As smoke rose from the long, spiralled kudu horns in his hands, tribal chief Ron Martin raised his voice and praised the spirits of South Africa’s ancestors, one year after Nelson Mandela’s death.
“Sida sida ge ra tsoa-tsoa” (“we begin, it is our beginning”), he sang as the country remembered its most beloved son.
Before the advent of democracy in 1994, practising the ancient beliefs of the indigenous people of southern Africa was frowned upon by the apartheid government, said Martin.
But on Friday, as religious leaders and traditional healers gathered for an early morning inter-faith prayer service to mark a year since the death of the former president and human rights hero, tradition and history were reclaimed and embraced.
The location was fitting: Pretoria’s Freedom Park, a monument to the historical conflicts that shaped the modern South Africa – the Boer wars, the world wars, and the anti-apartheid struggle to which Mandela dedicated his life.
The religious leaders bedecked in beaded necklaces and in leopard print, and in the collars of the clergy, gathered around a circle of boulders inside the amphitheatre.
Traditional healers circled the rocks, pouring vodka, red wine and soft drink over them.
It was an offering, said healer Thobela Kentane: “This is what we used to do to engage with our ancestors and seek guidance from them.”
With a guttural groan, a woman scattered handfuls of corn kernels.

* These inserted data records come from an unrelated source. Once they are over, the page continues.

# Estimates from a network trained on simulations for known or invented materials (not simulated directly)

With ML-r2SCAN+rVV10, we obtain for CsTl2ClF2 [P21/m] an estimated band gap of 3.48 eV. With ML-r2SCAN+rVV10 with HSE06 band edges, we obtain for rhombohedral PdCoO2(01-12) on hexagonal BN(0001) (remark: this method failed a lab check) an electron barrier of 3.46 eV. With ML-r2SCAN+rVV10, we obtain for monolayer MoSSe (S side down) on Ni(111) a unrelaxed work of separation of 1.48 J/m². Calculations on fcc Au(111) on cubic InP(100) with ML-r2SCAN+rVV10 with HSE06 band edges (remark: this method failed a lab check) yield an electron barrier of 0.59 eV. With ML-r²SCAN, we obtain for Ga3Ni4V2 [Imm2] a plasma frequency of 2.41 eV. With ML-r2SCAN+rVV10 with HSE06 band edges, we obtain for Cr(110)/scheelite-structured BaWO4(001) an electron barrier of 1.50 eV. Calculations on monolayer WSi2N4 on MoSi2(110) with ML-r2SCAN+rVV10 with HSE06 band edges (remark: this method failed a lab check) yield an electron barrier of 0.83 eV. With ML-r2SCAN with HSE06 band edges, we obtain for Sc vacancy in ScTaO4 [C2/c] (in the growth that favours it most) (remark: further charges may be stable) a formation energy with Fermi level in mid gap of 1.68 eV. Calculations on Fr2ScSi4O10Cl [I4/m] with ML-r²SCAN yield a static dielectric constant of 7.3. With ML-r2SCAN with HSE06 band edges, we obtain for Au3In on GaAs(001) (remark: this method failed a lab check) an electron barrier of 0.82 eV. With ML-r²SCAN, we obtain for a dilute Ta solute in Pt [Fm-3m] a heat of solution from its element of -3.84 eV. With ML-QSGW, we obtain for K2SiTe4Zn [I-42m] an estimated band gap of 2.45 eV. With ML-HSE06 + SOC, we obtain for a GaSb0.625As0.375/AlAs heterostructure, pseudomorphic on InAs(001) (remark: this method failed a lab check) an electron barrier from the first layer into the second of 0.22 eV. With ML-GGA-PBEsol, we obtain for C2LaMgRh3 [Pmna] a shear modulus of 57 GPa. Calculations on a film of tetragonal Ti5Te4(110) on cubic C(111) with ML-r2SCAN+rVV10 (remark: this method failed a lab check) yield a work of separation of 3.15 J/m². Calculations on Sr(111)/Mo-ended cubic perovskite-structured SrMoO3(001) with ML-r2SCAN+rVV10 (remark: this method failed a lab check) yield a work of separation of 2.17 J/m². Calculations on an Ag interstitial in Gd12GeO20 [I23] with an ML model of the study of a defect (r2SCAN, against HSE06's band edges) (remark: further charges may be stable) yield a defect's formation energy in mid-gap, under the growth that favours it of 3.18 eV. Calculations on BaBeF4 [P21/c] with ML-r²SCAN (remark: without LO-TO splitting) yield a highest zone-center phonon frequency of 891 cm⁻¹. With ML-r2SCAN+rVV10, we obtain for CdSb2Sn [P-4m2] a formation energy of -0.03 eV per atom. With ML-r²SCAN, we obtain for CuLa4MnSe8 [F-43m] (remark: without LO-TO splitting) a highest zone-center phonon frequency of 204 cm⁻¹. Calculations on GaN2P [I-42d] with ML-r2SCANh (remark: without LO-TO splitting) yield a highest zone-center phonon frequency of 982 cm⁻¹. With ML-r2SCANh, we obtain for Al4GdHIn2OSe10 [P-1] an electronic permittivity of 5.40. With ML-HSE06 + SOC, we obtain for a GaSb0.8125As0.1875/In0.3125Al0.6875As0.75P0.25 heterostructure, pseudomorphic on GaSb(001) (remark: this method failed a lab check) an electron barrier from the first layer into the second of 0.20 eV. With an ML model of the study of a defect (r2SCAN+rVV10, against HSE06's band edges, with one trapped carrier's self-interaction removed), we obtain for a Ga-for-Te substitution in ordered CdTe0.25Se0.75 [Pmm2] (remark: further charges may be stable) a defect's formation energy in mid-gap, under the growth that favours it of 1.98 eV. Calculations on cubic TiRu(100) on monoclinic LaTaO4(001) with ML-r2SCAN+rVV10 with HSE06 band edges (remark: this method failed a lab check) yield an electron barrier of 0.90 eV. Calculations on Zn and Ni on each other's sites in ZnNiF4 [I4/mcm] (charge: 0) with ML-r²SCAN yield an energy to exchange two nearby atoms of 0.29 eV. With ML-r2SCAN with HSE06 band edges, we obtain for Ge on Ca's site in Ca3GeTe4 [Pmn21] (in the growth that favours it most) (remark: further charges may be stable) a formation energy with Fermi level in mid gap of 0.32 eV. Calculations on Y16Al15MoO48 [P-1] with ML-r²SCAN yield a mean electron effective mass of 8.5 electron masses. With ML-HSE06 + SOC, we obtain for a Hg0.3125Mg0.6875S0.75Se0.1875Te0.0625/Ga0.25In0.75P heterostructure, pseudomorphic on InP(001) (remark: this method failed a lab check) a hole barrier from the first layer into the second of -0.79 eV. Calculations on FeGe on ZnO(10-10) with ML-r2SCAN with HSE06 band edges (remark: this method failed a lab check) yield an electron barrier of -0.04 eV. Calculations on amorphous Ni96B4 oxynitride with 13% N with ML-r2SCAN+rVV10 (remark: a learned potential made the glass) yield a formation energy of -1.09 eV/atom. With an ML model of a learned potential, we obtain for amorphous As20S80 a density of 2.45 g/cm³.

Y21Mg7Pt20 (P4/mmm) by ML-DFT (r2SCAN) => Young's modulus of elasticity 92 GPa
BaZn2Sb2 (P-3m1) by ML-r²SCAN+rVV10 => Young's modulus of elasticity 49.5 GPa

# Approximate values from a learned model for known or invented materials

| Formula | Space group | Functional | Static permittivity |
|---|---|---|---|
| Li2SnCl6 | P2_1/c | ML-r2SCAN and r2SCAN+rVV10 | 6.8 |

Surrogate-model predictions

When interstitial Ge (Ge_i) in LiGe3P3 (No. 55) is calculated with ML-r²SCAN with HSE06 band edges (remark: further charges may be stable), the trap level Et − Ev (1+/0) is 0.81 eV.
When amorphous P21Se79 is calculated with ML-r²SCAN+rVV10 (remark: a learned potential made the glass), the formation energy per atom is 0.05 eV atom⁻¹.
We ran ML-r²SCAN+rVV10 with HSE06 band edges on monolayer InSe on Fe(100) (remark: this method failed a lab check) and found that its Schottky barrier Φn is 0.86 eV.
We ran ML-r²SCAN+rVV10 with HSE06 band edges on monolayer PbI2 on Tl(0001) (remark: this method failed a lab check) and found that its Schottky barrier Φn is -0.43 eV.
When amorphous As87Al13 oxide is calculated with an ML model of a learned potential, the mass density is 3.40 g/cm³.
When LiMgPS4 (I-4) is calculated with ML-HSE06, the high-frequency dielectric constant is 3.87.
When a Rb-on-F antisite defect (RbF) in TcRb3F8 (No. 186) is calculated with ML-r²SCAN+rVV10 with HSE06 band edges (remark: further charges may be stable), the trap level Et − Ev (0/1-) is 2.92 eV.
When RaGe4O9 (No. 188) is calculated with ML-r²SCAN and HSE06, the εs is 9.3.
When the LaScO3/PbSn0.5Zr0.5O3 heterojunction, (001) orientation, at the in-plane lattice constant of SrTiO3 is calculated with an ML model of a dielectric-dependent hybrid with spin–orbit coupling (remark: this method failed a lab check), the VBO (first layer − the second layer) is -0.61 eV.
When a-Si0.67Ca0.18Zr0.12B0.03O1.805 is calculated with ML-r²SCAN with HSE06's shift (remark: a learned potential made the glass; this method failed a lab check), the predicted optical band gap (Tauc) is 5.99 eV.
When Co3Mn6Se6S2 (No. 38) is calculated with ML-r2SCAN, the ρ(300 K) is 110 micro-ohm cm.
We ran ML-r2SCAN on TaRhO4 (No. 167) and found that its shear modulus is 98 GPa.
When Si15CS32 (No. 82) is calculated with ML-GW (G0W0 from r²SCAN), the predicted band gap is 4.33 eV.
We ran ML-r2SCAN on amorphous Fe79Nb15Si6 (remark: a learned potential made the glass) and found that its formation energy per atom is 0.08 eV atom⁻¹.
We ran ML-r²SCAN+rVV10 on a-SiWOxNy (Si:W = 63:37, O:N = 73:27) (remark: a learned potential made the glass) and found that its formation energy per atom is -2.14 eV atom⁻¹.
We ran ML-HSE06 with spin–orbit coupling on the In0.0625Al0.5Ga0.4375N/Al0.8125In0.1875N heterojunction, (0001) orientation, at the in-plane lattice constant of Al0.4375Ga0.5625N (remark: this method failed a lab check) and found that its VBO (first layer − the second layer) is 0.01 eV.
When a-SiO2/(In,Sr)Ox/a-HfO2 (In:Sr = 50:50 in the interlayer) is calculated with ML-r2SCAN (remark: a learned potential made the glass; this method failed a lab check; the HfO2 is largely crystalline), the Vt shift is -0.776 V.
We ran ML-r²SCAN+U on SbNi2AlO6 (No. 15) and found that its mh* is 5.2 m₀.
When the Al0.3125Ga0.6875As0.625P0.375/In0.125Al0.4375Ga0.4375Sb heterojunction, (001) orientation, at the in-plane lattice constant of InP is calculated with ML-HSE06 with spin–orbit coupling (remark: this method failed a lab check), the CBO (second layer − the first layer) is 0.33 eV.
When Rh2NbTa (No. 123) is calculated with ML-r2SCAN, the shear modulus is 92 GPa.
When Rh2LaCa (No. 225) is calculated with ML-r2SCAN, the plasma frequency is 4.97 eV.
When H at an interstitial site (H_i) in UCuCsS3 (No. 63) is calculated with ML-r²SCAN with HSE06 band edges (remark: further charges may be stable), the trap level Et − Ev (1+/0) is 1.20 eV.
When germanium ditelluride (No. 132) is calculated with ML-HSE06, the predicted band gap is 0.00 eV.
We ran ML-r2SCAN on Fe2Zn3SiS8 (No. 9) (temperature: 300) and found that its isotopically pure average lattice thermal conductivity at 300 K (r2SCAN, BTE) is 6.0 W m-1 K-1.
We ran ML-r²SCAN+rVV10 on amorphous Nb53B24P23 oxide (remark: a learned potential made the glass) and found that its mass density is 3.40 g/cm³.
When a (100)-oriented surface of Sc2Ti2BHC4 (No. 11) is calculated with ML-r²SCAN+rVV10, the work function is 4.24 eV.
We ran ML-r²SCAN+rVV10 with HSE06 band edges on a Li atom occupying a Mg lattice site (LiMg) in Mg2TeSe (No. 156) (at the chemical potential limit most favorable to the defect) (remark: further charges may be stable) and found that its defect formation energy at mid-gap is 0.26 eV.
When the In0.25Al0.125Ga0.625N/Ga0.4375Al0.5625N heterojunction, (0001) orientation, at the in-plane lattice constant of GaN is calculated with ML-HSE06 with spin–orbit coupling (remark: this method failed a lab check), the CBO (second layer − the first layer) is 1.19 eV.
When cubic TiN(100) on a hexagonal YCuO2(10-10) substrate is calculated with ML-r²SCAN+rVV10 (remark: this method failed a lab check), the interface separation energy is 1.06 J m-2.
When Mg2NdSbO6 (No. 148) is calculated with ML-r²SCAN+U (remark: without LO-TO splitting), the highest-frequency Γ mode without LO–TO splitting is 708 cm⁻¹.
We ran ML-r²SCAN+rVV10 with HSE06 band edges on a missing Zn atom (VZn) in Zn7BeTe8 (No. 216) (at the chemical potential limit most favorable to the defect) (remark: further charges may be stable) and found that its defect formation energy at mid-gap is -0.01 eV.
We ran ML-PBEsol on a (103)-oriented surface of Ir2LaGe2 (No. 139) and found that its work function is 4.12 eV.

“This is a sacred space,” said researcher Kgomotso Lekalakala, “a spiritual place where all heroes and heroines from the liberation are put to rest.”

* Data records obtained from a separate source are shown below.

junction between silver antimonate and LaAlxIn1−xO3 (x = 0.75), coherently strained to (001)-oriented BaSnO3; an ML model of a dielectric-dependent hybrid+SOC (remark: this method failed a lab check); valence-band edge of AgSbO3 above that of LaAl0.75In0.25O3: 0.6 eV
junction between strontium hafnate and calcium stannate, coherently strained to (001)-oriented PbSnO3; an ML model of a dielectric-dependent hybrid+SOC (remark: this method failed a lab check); valence-band edge of SrHfO3 above that of CaSnO3: 0.2 eV
junction between β-AlInxGa1−xO3 (x = 0.25) and β-Ga2O3, coherently strained to (010)-oriented β-Al1.25Ga0.75O3; an ML model of a dielectric-dependent hybrid+SOC (remark: this method failed a lab check); valence-band edge of β-AlIn0.25Ga0.75O3 above that of β-Ga2O3: 0.0 eV
junction between NaTaxSb1−xO3 (x = 0.5) and YxBi1−xScO3 (x = 0.5), coherently strained to (001)-oriented SrTiO3; an ML model of a dielectric-dependent hybrid+SOC (remark: this method failed a lab check); valence-band edge of NaTa0.5Sb0.5O3 above that of Y0.5Bi0.5ScO3: -1.6 eV
Sr0.5Ca0.5SnO3/KTa0.5Nb0.5O3 on KNbO3(001); an ML model of a dielectric-dependent hybrid+SOC (remark: this method failed a lab check); valence-band edge of Sr0.5Ca0.5SnO3 above that of KTa0.5Nb0.5O3: -0.6 eV
β-AlGaO3/β-Al0.75Ga1.25O3 on β-Al0.75Ga1.25O3(001); an ML model of a dielectric-dependent hybrid+SOC (remark: this method failed a lab check); valence-band edge of β-AlGaO3 above that of β-Al0.75Ga1.25O3: -0.1 eV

A place to represent all African people and honour them as freedom fighters, said Rastafari representative Xolani Majikela. A place to ponder Mandela’s message of peace.
“Leave the things of the past and look forward to the future,” he said. “The world should know to establish peace and stop bloodshedding. We don’t need war.”
The former president and Nobel peace prize winner died on December 5 last year, after a long illness.
In a sombre ceremony attended by government officials, diplomats and South Africans of different races, speaker after speaker lauded the icon.
“He fought for freedom and for freedom he was prepared to die,” said Ahmed Kathrada, a prominent anti-apartheid activist imprisoned for years with Mandela.
“That was the Madiba we always remember: a father, a family man, and above all the people’s man.”
And resting alongside his struggle brothers and sisters, Mandela was happy, said his widow Graca Machel.
“Madiba is, in spirit, the same even today,” she said, “I know Madiba is smiling, Madiba is happy because he is amongst the family he chose to build.”
Mandela was buried on December 15 at Qunu, his ancestral village in the Eastern Cape region.